Thomas perished on an ill-advised expedition into Korea.

CHRISTIANITY FIRST CAME to Korea, the “Hermit Kingdom,” in the 1730s through Roman Catholic missionaries. However, the suspicious Koreans massacred Catholic converts on several occasions. One of the worst incidents was in 1863 when Korea put eight thousand Christians to death. 

Shortly thereafter Robert Jermain Thomas, a Protestant theological student and gifted linguist, sailed to China with his wife Caroline. She soon died. Dissatisfied with mission policies, Thomas resigned and went to work as a customs agent in Chefoo. There he met a pair of Korean traders who had been secretly converted to Christianity by Catholic missionaries. They taught him a little Korean, and with their help he planned to sneak into the closed country dressed as a Korean. He obtained Chinese language Bibles, no Korean translation being available.

On this day, 13 September 1865, Thomas landed on Paik Yon Island off the coast of southern Korea and began to distribute the Bibles. During his two and a half months there, he observed the Koreans and improved his knowledge of their language. Because of this short residence in Korea, Thomas is often described as the first Protestant missionary to live in Korea. 

Impatient to spread the gospel, Thomas accepted a place on a heavily armed private American ship, the General Sherman. The Americans hoped to entice the Koreans to trade and possibly intended to do some looting, too. Thomas accompanied them as interpreter. As the General Sherman sailed toward Pyongyang, he distributed Christian literature. 
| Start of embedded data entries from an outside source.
Within r2SCAN, YMoSi in Pnma, no. 62 is found to have an elastic modulus c11 of 230 GPa, an elastic modulus c12 of 105 GPa, an elastic modulus c13 of 63.4 GPa, an elastic modulus c22 of 165 GPa, an elastic modulus c23 of 79.7 GPa and an elastic modulus c33 of 219 GPa.
Within r2SCAN, YGeF7 in P21/c, no. 14 is found to have an elastic modulus c44 of 66.2 GPa, an elastic modulus c55 of 54.5 GPa, an elastic modulus c66 of 49.2 GPa, an elastic modulus c15 of 19.3 GPa, an elastic modulus c25 of -19.7 GPa and an elastic modulus c35 of 2.8 GPa.
Within r2SCAN+rVV10, VSbS4 in C2/m, no. 12 is found to have an elastic modulus c11 of 40.2 GPa, an elastic modulus c12 of 12.5 GPa, an elastic modulus c13 of 36.2 GPa, an elastic modulus c22 of 143 GPa, an elastic modulus c23 of 29.7 GPa and an elastic modulus c33 of 111 GPa.
Within r2SCAN+rVV10, C10H10CoN4O4 in P21/c, no. 14 is found to have an elastic modulus c11 of 62.8 GPa, an elastic modulus c12 of 21.9 GPa, an elastic modulus c13 of 41.3 GPa, an elastic modulus c22 of 62.6 GPa, an elastic modulus c23 of 26.8 GPa and an elastic modulus c33 of 62.0 GPa.
V6CoPd in Pm-3 was studied in r2SCAN, where its elastic modulus c11 equals 395 GPa, its elastic modulus c12 equals 119 GPa and its elastic modulus c44 equals 81.4 GPa.
PuOBr in P4/nmm was studied in r2SCAN, where its elastic modulus c11 equals 122 GPa, its elastic modulus c12 equals 33.3 GPa, its elastic modulus c13 equals 16.3 GPa, its elastic modulus c33 equals 14.8 GPa, its elastic modulus c44 equals 17.2 GPa and its elastic modulus c66 equals 45.1 GPa.
Within r2SCAN, dicalcium ruthenate (Ca2RuO4) in I4/mmm, no. 139 is found to have an elastic modulus c11 of 348 GPa, an elastic modulus c12 of 53.8 GPa, an elastic modulus c13 of 92.5 GPa, an elastic modulus c33 of 279 GPa, an elastic modulus c44 of 68.2 GPa and an elastic modulus c66 of 40.4 GPa.
Within r2SCAN, PdPtTeO6 in P-31c, no. 163 is found to have an elastic modulus c11 of 313 GPa, an elastic modulus c12 of 146 GPa, an elastic modulus c13 of 93.4 GPa, an elastic modulus c33 of 150 GPa, an elastic modulus c44 of 61.2 GPa and an elastic modulus c15 of -1.4 GPa.
Within r2SCAN+U, CuTi3Sn2(PO4)6 in P1 is found to have an elastic modulus c24 of -2.0 GPa, an elastic modulus c25 of 3.5 GPa, an elastic modulus c26 of 2.7 GPa, an elastic modulus c34 of -3.1 GPa, an elastic modulus c35 of 2.7 GPa and an elastic modulus c36 of -1.9 GPa.
La11Ni4In9 in Cmmm was studied in r2SCAN, where its elastic modulus c11 equals 95.3 GPa, its elastic modulus c12 equals 31.3 GPa, its elastic modulus c13 equals 41.2 GPa, its elastic modulus c22 equals 85.4 GPa, its elastic modulus c23 equals 42.8 GPa and its elastic modulus c33 equals 77.5 GPa.
La2Ir4GaSb3 in P-4m2, no. 115 was studied in r2SCAN, where its elastic modulus c11 equals 205 GPa, its elastic modulus c12 equals 96.5 GPa, its elastic modulus c13 equals 126 GPa, its elastic modulus c33 equals 219 GPa, its elastic modulus c44 equals 55.0 GPa and its elastic modulus c66 equals 44.8 GPa.
VMoGe4 in C2/m, no. 12 was studied in r2SCAN, where its elastic modulus c46 equals -0.9 GPa.
Within r2SCAN, Ca3CuGa3Si2 in P-62m, no. 189 is found to have an elastic modulus c11 of 110 GPa, an elastic modulus c12 of 41.6 GPa, an elastic modulus c13 of 33.3 GPa, an elastic modulus c33 of 140 GPa and an elastic modulus c44 of 59.8 GPa.
V2Pd6Pt in C2/m, no. 12 was studied in r2SCAN, where its elastic modulus c44 equals 111 GPa, its elastic modulus c55 equals 98.1 GPa, its elastic modulus c66 equals 111 GPa, its elastic modulus c15 equals -4.0 GPa, its elastic modulus c25 equals 7.5 GPa and its elastic modulus c35 equals 0.5 GPa.
Sr4Zn6F19 in I23, no. 197 was studied in r2SCAN, where its elastic modulus c11 equals 115 GPa, its elastic modulus c12 equals 43.7 GPa and its elastic modulus c44 equals 26.8 GPa.
Within r2SCAN+rVV10, C20H18CdN2O10 in P-1 is found to have an elastic modulus c11 of 51.1 GPa, an elastic modulus c12 of 19.4 GPa, an elastic modulus c13 of 21.9 GPa, an elastic modulus c22 of 35.0 GPa, an elastic modulus c23 of 10.2 GPa and an elastic modulus c33 of 39.4 GPa.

But Korean officials ordered the Americans to leave. The Americans defied the order but paid for their arrogance when their schooner ran aground. The crew took a Korean policeman hostage and shot other Koreans. Exasperated, the Koreans launched fireboats, setting the General Sherman afire, and killing the Americans as they fled the flames. 

Thomas threw his Bibles onto the river bank, shouting “Jesus, Jesus!” Clothes afire, he plunged into the water and waded ashore, carrying more Bibles. He gave one to the soldier who captured him and his final Bible to his executioner.
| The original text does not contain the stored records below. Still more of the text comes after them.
Calculated properties

With DFT-HSE06, we obtain for the (001) surface of orthorhombic La2PtPd2 (Immm) (t_film = 4.0 Å) a work function of 2.42 eV.
Calculations on monoclinic In2HfSiO7 (Cm) with DFT-HSE06 yield a mean atomic volume of 13.6 Å3/atom.
Calculations on the (100) surface of tetragonal MoFeRhNi (I-4m2) (t_film = 3.6 Å) with PET-OMat-S (machine-learned potential) yield a surface formation energy of 2.52 J m-2.
Calculations on Ag on the In site in rhombohedral LaPtPdIn (R3m) (1 in every 8 substituted) with DFT-PBEsol yield an electronic density of states near the Fermi level (within about 0.4 eV) of 0.476 states/eV per atom.
Calculations on monoclinic YPdAs2 (C2/m) with v2-sregTM yield an electronic density of states near the Fermi level (within about 0.4 eV) of 0.630 states/eV per atom.
Calculations on the (100) surface of orthorhombic Ga2BN2P (Imm2) (t_film = 6.4 Å) with DFT-PBEsol yield a surface formation energy of 1.22 J m-2.
With r2SCAN+SOC, we obtain for a neutral W antisite on the Mo site (next to 4 Mo and 4 W) in orthorhombic W5Mo3 (Pmm2) (32 atoms per supercell) an electronic density of states near the Fermi level (within about 0.4 eV) of 0.467 states/eV per atom.
Calculations on the neutral Se vacancy (site 8 of 8) in monoclinic Cd5Zn3Se8 (Cm) (32 atoms per supercell) with DFT-r2SCAN yield an average outward relaxation of the first-neighbor shell around the defect of -0.289 angstrom and a largest displacement of a host atom of 0.598 angstrom.
Calculations on Hf on the Sc site (next to 2 As, 3 P and 1 Sb) in triclinic Sc6P3As2Sb (P-1) (1 in every 18 substituted) with DFT-PBEsol yield an electronic density of states near the Fermi level (within about 0.4 eV) of 0.192 states/eV per atom.
With DFT-PBEsol, we obtain for cubic Ca2PtPd (Fm-3m) a computed electronic band gap of 0.00 eV.
Calculations on the (11-20) surface of rhombohedral AcGaF6 (R-3m) (t_film = 10.7 Å) with DFT-r2SCAN yield an ionization energy of 9.42 eV.
Calculations on the (001) surface of cubic NiBiSe (P2_13) (t_film = 12.3 Å) with TM yield an electronic density of states near the Fermi level (within about 0.2 eV) of 0.530 states/eV per atom.
With r2SCAN+rVV10, we obtain for a neutral Al antisite on the Ru site in tetragonal Mo5RuAl2 (P-4m2) (32 atoms per supercell) an electronic density of states near the Fermi level (within about 0.4 eV) of 0.513 states/eV per atom.
Calculations on a neutral Ga antisite on the Zn site (site 3 of 3) in rhombohedral ScZn3GaO6 (R3m) (33-atom simulation cell, with respect to the elemental phases) with r2SCAN+rVV10 (remark: doubtful: it includes the strain energy of another functional's geometry) yield a formation energy of 0.25 eV.
With DFT-HSE06, we obtain for orthorhombic Lu6AsS4 (Cmcm) a formation energy from the elements of -1.74 eV per atom.
With HSEsol, we obtain for the (101) surface of Zr5AlPb2 (I4/mcm) (9.9 Å film) a computed electronic band gap of 0.00 eV.
Calculations on a neutral native O interstitial in monoclinic CaNbSi2O7 (C2) (33 atoms per supercell) with HISS yield an electronic density of states near the Fermi level (within about 0.4 eV) of 0.237 states/eV per atom.
With DFT-r2SCAN, we obtain for the (11-20) surface of rhombohedral Sc2AsSe (R-3m) (t_film = 9.5 Å) a computed electronic band gap of 0.00 eV.
Calculations on the (11-20) surface of rhombohedral NiAgF2 (R-3m) (t_film = 4.4 Å) with DFT-r2SCAN yield a surface formation energy of 0.81 J m-2.
With DFT-r2SCAN, we obtain for the neutral Ag vacancy (site 1 of 2) in monoclinic Ba4Ag2O (P2_1/m) (28 atoms per supercell) an average outward relaxation of the first-neighbor shell around the defect of 0.014 angstrom and a largest displacement of a host atom of 0.156 angstrom.
With SOGGA11, we obtain for BaPdGa6 (P4/mmm) an electronic density of states near the Fermi level (within about 0.4 eV) of 0.326 states/eV per atom.
Calculations on the (110) surface of Heusler TiPd2Al (t_film = 6.6 Å) with DFT-r2SCAN yield a work function of 4.21 eV.
Calculations on Sb on the S site (site 2 of 4) in triclinic HfZr3S4Se4 (P1) (1 in every 8 substituted) with rVV10 (remark: doubtful: it relaxed to a cell whose proportions differ from the given one's by over 8%) yield a computed gap between the highest occupied and lowest unoccupied levels of 0.000 eV.
Calculations on triclinic AgAuIn2Te8 (P-1) with DFT-r2SCAN yield a bulk modulus B0 of 30 GPa.
With HSEsol, we obtain for the (010) surface of Y3Zn2Al3 (Cmcm) (10.5 Å film) an electronic density of states near the Fermi level (within about 0.2 eV) of 0.394 states/eV per atom.
Calculations on a neutral In-on-Sc antisite (site 1 of 2) in Sc4InGeC2 (P-6m2) (32-atom cell) with optB88-vdW yield an electronic density of states near the Fermi level (within about 0.4 eV) of 0.421 states/eV per atom.
Calculations on Sn on the Al site in tetragonal Rh4Al (I4/m) (dopant: Sn, 25%) with vdW-DF-cx yield an electronic density of states near the Fermi level (within about 0.4 eV) of 1.004 states/eV per atom.
With DFT-HSE06, we obtain for a film, in (11-20) orientation, of GdPtP (≈10 Å thick, Gd → Y substitution at the outermost Gd sites) a computed electronic band gap of 0.00 eV.
When Te (phase not stated) is measured, the work function is 4.95 eV (listed as electronic, not thermal, work function). Calculations on the (110) surface of Te (Pm-3m) (8.9 Å film) with WC (remark: doubtful) yield a work function of 4.84 eV.
Calculations on Zn on the In site (9-fold site) in orthorhombic La5In3O (Fmmm) (1 in every 12 substituted) with rev-vdW-DF2 (remark: doubtful: the average over energy may be far from the value at the Fermi level itself, and can even change the other way) yield an electronic density of states near the Fermi level (within about 0.4 eV) of 1.044 states/eV per atom.
With DFT-HSE06, we obtain for hexagonal La2Cu2GeSn (P-6m2) (remark: doubtful: it includes the strain energy of another functional's geometry) a formation energy from the elements of -0.74 eV per atom.
With rVV10, we obtain for a neutral Sn vacancy in Pb2SnBr6 (R-3m) (36-atom cell, from the pure elements) a formation energy of 2.48 eV.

A government official named Pak Yong-Sik plastered his walls with pages from several of the Bibles. A later missionary was eyewitness to this unusual wallpaper. The home became a house church. Choe Ch’i-rang, a boy of eleven in 1866, kept one of the Bibles until a missionary explained it to him. He, too, became a Christian.

The church began to grow in the 1880s when more missionaries gained entrance into Korea. In a revival meeting, an old man named Chu Won Park confessed that he was the killer of Thomas.

 Korea is today a divided nation. In the north, Christianity remains illegal and Christians are imprisoned, tortured, and killed. However, close to half of South Koreans consider themselves Christians. The country has some of the largest, most active churches in the world.